A particular Swiss hotel has taken similar tactics to curb the wastefulness of its guests at the breakfast buffet, after shameful amounts of food have been left partially or wholly uneaten and then thrown away. But the hotel took it a step further by including shocking photos to help drive the message home.

After problems with wasteful guests piling their plates with food only to leave a majority of it behind, the four-star Monopol Hotel in Lucerne, Switzerland took action by placing signs at their buffet restaurant featuring photos of starving African children- some near death and being stalked by vultures, all of them nothing but skin and bones- next to a photo of a table of food allegedly left by certain guests.

i just can't today

The notice reads, “Good morning dear guests. For ethical and moral reasons, in Switzerland we do not throw away any food. Please put on your plate only, what you do eat. Thank you for your understanding.” The message is also written in Chinese.

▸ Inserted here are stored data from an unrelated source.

Monoclinic MgHfTiO5 from first principles

The starting structure is that of MgTi2O5 (Cmcm), with 1/2 of the Ti replaced by Hf in one ordered arrangement.

Method
PBEsol: plane-wave DFT (GPAW), gave the structure
HSEsol: hybrid DFT (VASP), at the PBEsol geometry
SevenNet-l3i5+D3(BJ): machine-learned potential, relaxed for itself
r2SCAN: meta-GGA DFT (VASP), at the PBEsol geometry

Computing times, on virtual CPUs of a shared server
Method | k-points | One run
PBEsol (GPAW) | 8×8×3 | 7.2 min on 8 CPUs
r2SCAN (VASP) | 8×8×3 | not given
HSEsol (VASP) | 4×4×2 | not given
SevenNet-l3i5+D3(BJ) | n/a | 1.1 s on 1 CPU
One run is the wall time to compute the 16-atom cell from scratch, at fixed geometry with those k-points, plus any analysis of its bands, orbitals and charges, which differs between methods.

Structure
The crystal is monoclinic, C2/m (No. 12), with a = 10.030 Å, b = 3.863 Å, c = 10.173 Å, β = 91.8°. Its sites are O 4i (0.6883, 0, 0.0571), 4i (0.3067, 0, 0.5717), 4i (0.0400, 0, 0.8883), 4i (0.2220, 0, 0.2384), 4i (0.0562, 0, 0.6155); Mg 4i (0.1925, 0, 0.7608); Ti 4i (0.1350, 0, 0.0616); Hf 4i (0.1350, 0, 0.4270). Hf has 6 O at 1.95 to 2.23 Å; Mg has 6 O at 1.98 to 2.27 Å; Ti has 6 O at 1.84 to 2.18 Å.

Properties
Property | Method and value
Band gap (eV) | PBEsol gives 2.97, HSEsol gives 4.50, r2SCAN gives 3.35
Formation energy (eV/atom) | PBEsol gives −3.165, SevenNet-l3i5+D3(BJ) gives −3.185
Volume per atom (Å³) | PBEsol gives 12.31, SevenNet-l3i5+D3(BJ) gives 12.35
Bulk modulus (GPa) | SevenNet-l3i5+D3(BJ) gives 156

In PBEsol the gap is nearly direct; the valence edge is mainly O p; the conduction edge is mainly Ti d. Local-orbital PBE in the program CP2K has no result, as its relaxation didn't settle in 14 steps.

Stability
At 0 K, SevenNet-l3i5+D3(BJ) finds no imaginary vibration in a supercell of 64 atoms.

Hotel manager Brigitte Heller has said she is not worried about offending foreign tourists. “Seeing how much food is thrown away on a daily basis hurts me on an ethical level,” she says. “I am trying to make a difference, I cannot change the whole world, but this is a start.”


So far, the signs have received mostly positive feedback, with many voicing their support for the hotel’s decision. But there are also some who feel the signs unfairly target Chinese tourists, as local Swiss newspaper Blick reported that in May Heller claimed that Chinese guests packed their plates full of food yet left much of it behind. However, Heller explained that the signs were meant only to remind guests not to waste food, and were not specifically aimed at Chinese diners. She also states that there has been a significant decrease of waste since the signs have posted.

Readers, what do you think? Do the signs unfairly target Chinese guests? Are the signs a positive way to curb waste, or are they too drastic?